Input statement question

ron radam2 at tampabay.rr.com
Fri Oct 24 16:34:18 EDT 2003



Hi, I'm still new at Python and have been away from programming for a
number of years in general.  I apologized in advance if this has been
discussed extensively already.  


Is the input() function new?  There doesn't seem to be very many
examples of it's use.

After a lot of searching I did find both the input() and raw_input()
statement definitions.  I don't understand the reasoning behind making
input() equivalent to  "eval (raw_imput[prompt])"  the default
behavior, and "raw_input([prompt])" input standard strings? 

The fact that there needs to be a warning about the input() function
is indication to me that it may need to be changed. 

It seems to me, input() should get a standard string as the default
behavior.   And raw input should get strings + control characters
until the specified ending character is received.  

	variable = input_raw( ['terminate character'] [,'file'] )  
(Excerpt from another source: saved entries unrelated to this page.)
Calculated properties

1. ZrSiS [P4/nmm], Cl_S defect, 1 out of 8: SCAN (remark: doubtful: it includes the strain energy of another functional's geometry) energy of substitution 0.82 eV
2. LaScBiAlO6 [R3], Zn substituting for Al, 1 in 4: DFT (PBE) cell parameter a 5.782 Å, lattice parameter c 14.06 Å, mean dopant–neighbour distance over the 6 closest atoms 2.103 Å, lattice volume change on a per-atom basis 1.348 %
3. H4MgCdO4 [C2/m]: HSE06@PBE calculated E_gap 4.17 eV
4. Cs3BrI2 (100) surface [Cmmm], 9.4 Å thin film: DFT (PBEsol) IP 4.77 eV
5. Cu4Al3 [R-3m], (11-20) surface, 6.7 Å film: PET-OMat-S (machine-learned potential) E_surf 1.21 J m-2
6. TiN [I4/mmm], S substituting for N, under +0.75% of biaxial strain in the (001) plane, 1 in 16: DFT-LDA electronic density of states near the Fermi level (within about 0.4 eV) 0.404 states/eV per atom
7. K2AlF5 [P4/mmm]: PET-MAD-S 1.6 (machine-learned potential) bulk modulus B 36 GPa
8. Cs2KScH6 [Fm-3m]: DFT (PBE) enthalpy of formation -0.30 eV atom⁻¹
9. LuYO3 [C2/m]: r2SCAN meta-GGA hole effective mass (harmonic mean over directions) 0.965 m0
10. Sr3ZrTiRuO9 [P3m1], La_Sr defect (site 2 of 3), 11.1% La-doped: revPBE electronic density of states near the Fermi level (within about 0.4 eV) 0.209 states/eV per atom, spin polarization P close to the Fermi level -68.63 %, net spin magnetisation per cell 4.975 μB, largest local magnetic moment (spin contribution) 1.162 μB
11. MgTe, (10-10) slab, thickness of about 12 Å, with substitution of the outermost Te by Se: PBE+D3(BJ) IP 5.82 eV
12. CdGeSe2 [R3m], two-dimensional crystal, 2 ML: rev-vdW-DF2 mean distance to the closest neighbouring atom 2.605 Å, thickness between the outermost atoms 12.73 Å, mean layer spacing 7.811 Å
13. Zr2SnPtS8 [C2/m], sheet, 1 layer: r2SCAN+D3(BJ) (remark: doubtful) hole effective mass (harmonic mean over directions) 0.420 m0
14. In2Ga2ScAlN6 [P1]: PET-OMat-S+D3(BJ) (machine-learned potential) enthalpy of formation -0.75 eV atom⁻¹
15. In2S3 [Cc], Mg substituting for In (4-fold site), 25% Mg: DFT (PBEsol) calculated largest energy gap near the Fermi level 0.864 eV, calculated gap between the highest occupied and lowest unoccupied levels 0.292 eV [measured: undoped In2S3 (I41/amd): band gap = 1.96 eV]
16. V2HfTa2C5 (010) surface [Imm2], 4.4 Å thin film: DFT (PBE) E_surf 1.56 J m-2
17. Ag2InGaSe4 (100) surface [I-4], 15.0 Å thin film: DFT (PBEsol) IP 5.70 eV
18. lithium-intercalated graphite (LiC6), Cu_Li defect, 1-in-6 doping, with -3% equibiaxial strain parallel to (0001): DFT (PBEsol) energy of substitution 2.82 eV
19. CdZnSSe (010) surface [Pmc21], 21.1 Å thin film: r2SCAN meta-GGA IP 5.89 eV
20. CdHgSTe (11-20) surface [P3m1], 6.6 Å thin film: DFT (PBEsol) EA 4.22 eV
21. FeNiB2 [Amm2], neutral V_B defect (site 1 of 2), 24-atom simulation cell, with respect to the elemental phases: DFT (PBEsol) defect formation enthalpy ΔH_f 1.04 eV
22. PbCdS2 [Pmn21]: DFT (PBEsol) cell volume per atom 23.6 Å³ per atom
23. antimonselite (Sb2Se3), two-dimensional crystal, 1-layer slab: TPSS IP 5.25 eV [measured: Sb2Se3 (orthorhombic, Pbnm setting, Pnma): ionisation energy = 5.13 eV ((100) face, XPS valence band edge and secondary electron cut-off)]
24. Ag2Cu2Al (11-20) surface [R3m], 4.2 Å thin film: DFT (PBEsol) mean distance to the closest neighbouring atom 2.522 Å, slab thickness between the outermost nuclei 2.921 Å, shortest nearest-neighbor distance 2.317 Å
| compound | space group | case | theory | remark | result |
|---|---|---|---|---|---|
| SrPdPt₂O₆ | Cmmm, No. 65 | +4.5% biaxial strain in the (100) plane | r2SCAN | - | density of states within about 0.2 eV of the Fermi energy 0.251 states/eV per atom; strain energy Es 45.52 meV/atom; ⟨σ∥⟩ (tension positive) 12.16 GPa |
| Ti₂TaNbGe₂ | P4̄m2, No. 115 | - | PET-MAD-S 1.6 (machine-learned potential) | - | lowest ω_opt(Γ) (< 0 if imaginary) 108.7 cm^-1 |
| La₃ZnSn₂ | P4/mmm, No. 123 | - | PET-MAD-S 1.6 (machine-learned potential) | - | compression modulus 47 GPa |
| MgPt₅P | P4/mmm, No. 123 | - | OFR2 | - | calculated band gap 0.0 eV |
| As2S2Se | Pnnm | - | PET-OMat-S (machine-learned potential) | - | heat of formation 0.0 eV atom⁻¹ |
| Hg₂Pb₂TeSe₃ | Fmm2, No. 42 | - | r2SCAN | - | cell volume per atom 36 A^3/atom |
| Ta2NbN3 | P-62c | - | PBEsol+DMFT | - | largest long-lived d-shell local moment in the paramagnetic state 0.000 μ_B; maximum short-time (τ = 0) d-shell moment 1.569 μ_B; QP mass enhancement 1.024 |
| TiAu₂ | I4/mmm, No. 139 | -1.2% biaxial strain in the (100) plane | PBEsol+DMFT | - | largest long-lived d-shell local moment in the paramagnetic state 0.406 μ_B; maximum short-time (τ = 0) d-shell moment 1.685 μ_B; QP mass enhancement 1.481 |
| Tl₂TiBr₆ | C2/m, No. 12 | - | HSE06 | - | average nearest-neighbor distance at the 6-coordinate Ti site 2.505 Å |
| RbLi₂SeCl | I4mm, No. 107 | - | RS-DDH | - | calculated band gap 4.9 eV |
| Mg₂Bi₂S₄BrCl | Cm, No. 8 | - | PBEsol | - | hole eff. mass (directional harmonic avg.) 1.062 m0; Hill shear modulus 25.37 GPa; Hill-averaged Young's modulus 63.48 GPa; isotropic Poisson ratio (VRH) 0.251; longitudinal sound velocity vl (polycrystalline) 3.836 km s⁻¹ |
| AlLaNi₂As₂ | P3̄m1, No. 164 | - | PBEsol | without LO-TO splitting | highest phonon wavenumber at q = 0 (without LO–TO splitting) 284 cm^-1 |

Calculated properties

[GGA-PBEsol] In6AlP6As (space group R3m, rhombohedral), neutral lithium interstitial defect, relative to the pure elements, supercell of 42 atoms (remark: doubtful: it relaxed to a cell whose proportions differ from the given one's by over 8%): ΔEf = 0.02 eV
[OFR2] Ta3WC3 (space group R3m, rhombohedral), neutral vacant tantalum site (site 2 of 3), relative to the pure elements, supercell of 28 atoms (remark: doubtful: it includes the strain energy of another functional's geometry): ΔEf = 3.86 eV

Q: What does DFT (PBEsol) give for Nb₆Co₇ (No. 166) (on the lattice of Nb6Pd7)?
A: The net magnetic moment μ is 0.16 Bohr magnetons per atom.

Task: estimate the rVV10 result for CH₄N₂Se (No. 113) (+3% biaxial strain in the (001) plane) (remark: doubtful).
Answer: m_h* (harmonic average over directions) 2.239 m_0

Task: estimate the r2SCAN meta-GGA result for Ba₂TaO₄ (No. 139) (-1.6% uniaxial strain along [001]).
Answer: lattice constant a 4.111 Å, unit-cell parameter c 13.16 Å, theoretical density 7.756 g/cc, average nearest-neighbor distance ⟨d_NN⟩ 2.198 Å, smallest first-neighbour distance of tantalum 2.008 Å and largest Ta–ligand distance in the first coordination shell 2.055 Å

Task: estimate the HSE06 hybrid DFT result for Co₆LiZnGa₄ (No. 139) (+1% biaxial strain in the (100) plane, other dimensions held).
Answer: computed energy gap 0.00 eV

Task: estimate the r2SCAN result for SnGe (space group P3m1).
Answer: density of states within about 0.4 eV of the Fermi level 0.116 states/eV per atom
DFT results

With r2SCAN+rVV10, we obtain for the (10-1) surface of Ca5GeSe6 (space group C2/m) (ending in Ca5GeSe6 over Ca5GeSe6) a tensile surface stress averaged over directions of 0.7 N/m.

Calculations on a (001)-oriented surface of ScIr₂Ga (space group P4/mmm) (terminated by half a plane of ScGa over 2 Ir) with r2SCAN yield a tensile surface stress averaged over directions of 3.6 N/m.

Calculations on a (111)-oriented surface of fcc Pd (terminated by Pd over Pd) with r2SCAN yield a tensile surface stress averaged over directions of 2.4 N/m.

Calculations on a (011̄2)-oriented surface of CaCN₂ (space group R3̄m) (terminated by N over CaC) with r2SCAN yield a tensile surface stress averaged over directions of -0.3 N/m.

Calculations on a (100)-oriented surface of Mn₃Pd₇ (space group C2/m) (terminated by Pd over Mn) with r2SCAN yield a tensile surface stress averaged over directions of 1.3 N/m.

Calculations on the (110) surface of Ag2AsOF5 (space group Imm2) (ending in F over Ag) with r2SCAN yield a tensile surface stress averaged over directions of -0.1 N/m.

With r2SCAN, we obtain for a (201)-oriented surface of YCuSe₂ (space group C2/m) (terminated by CuSe over Y) a tensile surface stress averaged over directions of 0.1 N/m.

Calculations on a (103)-oriented surface of BaRh₂Ge₂ (space group I4/mmm) (terminated by Rh over Ge) with r2SCAN yield a tensile surface stress averaged over directions of 0.0 N/m.

Calculations on a (110)-oriented surface of CuIrO₄ (space group Cmmm) (terminated by half a plane of Cu over O) with r2SCAN yield a tensile surface stress averaged over directions of -1.6 N/m.

With r2SCAN, we obtain for the (100) surface of ScPd2Zn2 (space group C2/m) (ending in half a plane of Sc over Pd) a tensile surface stress averaged over directions of 0.9 N/m.

Calculations on the (10-10) surface of Zr5Pb3Sb (space group P63/mcm) (ending in Pb over Zr) with r2SCAN yield a tensile surface stress averaged over directions of 2.0 N/m.

With r2SCAN, we obtain for a (0001)-oriented surface of NiRhF₆ (space group R3̄) (terminated by half a plane of Ni over 3 F) a tensile surface stress averaged over directions of -1.3 N/m.

With r2SCAN+rVV10, we obtain for a (110)-oriented surface of antiperovskite Sr₃SnO (terminated by half a plane of Sr over SrSnO) a tensile surface stress averaged over directions of 0.4 N/m.

Calculations on a (101)-oriented surface of LaPd₄In₂ (space group I4/mmm) (terminated by half a plane of La over In) with r2SCAN yield a tensile surface stress averaged over directions of 1.3 N/m.

Calculations on a (001)-oriented surface of alpha-AgF₂ (space group Pbca) (terminated by F over Ag) with r2SCAN yield a tensile surface stress averaged over directions of 0.1 N/m.

With r2SCAN, we obtain for a (110)-oriented surface of SrIrP (space group P2₁3) (terminated by half a plane of Sr over SrIrP) a tensile surface stress averaged over directions of 0.4 N/m.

Computed values

tetragonal CsPb2Br5
functional: HSE06+D3
isotropic shear modulus: 11.5 GPa
isotropic Young's modulus: 28.7 GPa
isotropic Poisson's ratio: 0.245
elastic constant C11: 39.7 GPa
elastic constant C12: 22.2 GPa
elastic constant C13: 10.3 GPa

EuVO4 (space group I41/amd)
functional: PBE
spin moment of Eu: 6.03 μB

formula; system; functional; remark; result
amorphous Si₄₀N₄₀O₂₀ (at.%); Naᵢ defect; DFT-HSE06; "this method failed its lab check in oxides; a learned potential made the glass; the carrier often lies away from the defect"; site-to-site standard deviation of the ε(+1/0) transition level relative to the valence band maximum 0.44 eV
amorphous (In₂O₃)₀.₅₈₇(SiO₂)₀.₄₁₃; -; r2SCAN+rVV10; a learned potential made the glass; "harmonic specific heat at 500 K 0.485 J/g·K; harmonic specific heat at 600 K 0.503 J/g·K"
amorphous Ge₉Si₂₉As₂₇Se₃₅ (at.%); -; r2SCAN+rVV10; "a learned potential made the glass; this method failed its lab check; its conductivities tend to be low"; k_AF (T = 600 K) 0.188 W m⁻¹ K⁻¹
amorphous La2O3; interstitial N; DFT-HSE06; "this method failed its lab check; a learned potential made the glass"; site-to-site standard deviation of the ε(+1/-3) transition level relative to the valence band maximum 0.13 eV
amorphous Zn74Hf26 oxide; -; DFT-r2SCAN; a learned potential made the glass; ε(0) 15.523
amorphous Si64H27N9 at 2.388 g/cm³; -; r2SCAN+rVV10; "a learned potential made the glass; this method failed its lab check; its conductivities tend to be low"; k_AF (T = 600 K) 0.696 W m⁻¹ K⁻¹
amorphous Si95Ta5 oxynitride with 25% N; -; DFT-HSE06; a learned potential made the glass; theoretical energy gap including band tails 3.998 eV
amorphous Fe₈₀Cr₅B₁₅ (at.%); -; DFT-r2SCAN; a learned potential made the glass; material density 7.37 g/cm³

Calculated properties

## Zn$_{10}$Rh$_{18}$FeB$_{8}$ [P4/mbm]
r2SCAN results
formation energy per atom: -0.5 eV per atom

## Ga$_{2}$Ag$_{2}$TeSe$_{3}$ [C2]
r²SCAN+rVV10 results
4d orbital population per Ag atom (occupied states): 9.9
Ag 4d-band center vs. VBM (occupied states): -3.47 eV
4s orbital population per Ga atom (occupied states): 1.1
Ga 4s-band center vs. VBM (occupied states): -7.49 eV
4p orbital population per Ga atom (occupied states): 1.8
5s orbital population per Te atom (occupied states): 1.7

## Sc2IrAl3 [R-3m]
r2SCAN results
unscreened plasma frequency: 4.28 eV
v$_{F}$,rms: 4.50 ×10⁵ m/s
ρ$_{0λ}$ product: 12.8 ×10⁻¹⁶ Ω m²
smallest principal plasma frequency: 4.18 eV
largest principal value of ω$_{p}$: 4.48 eV
ρλ product along the best axis: 11.1 ×10⁻¹⁶ Ω m²

## NiCu5Al2 [Pbam]
r2SCAN results
distance between the nearest nickel and aluminum atoms: 2.48 Å
distance between the nearest copper and aluminum atoms: 2.52 Å
shortest Cu–Cu bond length: 2.54 Å

## Pd$_{2}$PTe$_{2}$ [P6$_{3}$/mmc]
r²SCAN+rVV10 results
5p orbital population per Te atom (occupied states): 4.1
normalized first moment of the occupied Te 5p projected density of states about E$_{F}$: -3.61 eV

## NpSrN$_{3}$ [C2/m]
r2SCAN results
distance between the nearest neptunium and nitrogen atoms: 1.86 Å
distance between the nearest strontium and nitrogen atoms: 2.69 Å

## BaPdAlSi2 [I-4m2]
r2SCAN results
mean interband ε″ (800–2500 nm): 17

## ordered ZnGa$_{1.5}$Al$_{0.5}$ [Cmmm]
r2SCAN results
volume-normalised absorption cross-section of a small spherical particle in water over 400–700 nm: 3.6 μm²/μm³
volume-normalised absorption cross-section of a small spherical particle in water over 700–1350 nm: 1.0 μm²/μm³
Computed values

Crystal, System, Method, Remark, E_seg relative to an interstitial site in bulk Cu (negative if bound) [eV]
N at the Σ13 (431)[-111] symmetric tilt grain boundary in fcc Cu, "most stable interstitial site, one solute atom per 0.98 nm²", DFT (r2SCAN), this method missed its lab check, -0.76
DFT results

hydrogen interstitial in low-density a-InGaZnO4 with a density of 5.53 g cm⁻³, 168-atom sample no. 4
functional: DFT-HSE06
remark: a learned potential made the glass; the activation energy is too high, to judge by measurements; corrected for the glass's own relaxation
long-range migration barrier from the lowest-energy site, charge state +1: 1.33 eV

First-principles data

When (C4H4N2)(C2I2F4) (P-1) is calculated with DFT-HSE06, the calculated bandgap is 4.46 eV.

We ran DFT-r2SCAN on Pd3Sc4Ge (R-3m) and found that its average Sc Bader charge is 1.57 e, its average Pd Bader charge is -1.59 e and its average Ge Bader charge is -1.52 e.

We ran r²SCAN + SOC on Sr2Ge2Se5 (P21/c) and found that its valence-band spin splitting Δ_v is 0.00 meV, its VB spin-splitting coefficient α is 0.00 eV Å, its energy separation of the spin-split conduction bands is 0.00 meV and its coefficient α of the linear-in-k spin splitting in the conduction band is 0.00 eV Å.

When VTiO4 (C222_1) is calculated with DFT-HSE06, the calculated bandgap is 1.57 eV.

The new line character could be the default termination character, the
programmer could change it to something else.  And the file argument
would compliment the enhanced print '>>' operations.  The input should
always be a string.  Eval should be used separately on it if it is
desired.  With the above statement you may be able to input multiple
lines and evaluate them as a set.  Of course, maybe a syntax_check()
function would be worth while before using the eval() function. 

And a regular standard input function would could be...

	variable = input( ['prompt'] [,'format'] [,'file'] )  

Where prompt is a string,  format is a regular expression string
indicating valid input characters, and file is an alternate input
source. 

By surrounding the input() with int() or float(), the pre formatted
result can convert it to a numeric format with out errors.

I know there are probably libraries I can import to get these
capabilities.  I've just started to explore some of them.  This just
seems to be such a basic operations that I think it should be built
in.  Maybe it is and I haven't found it yet?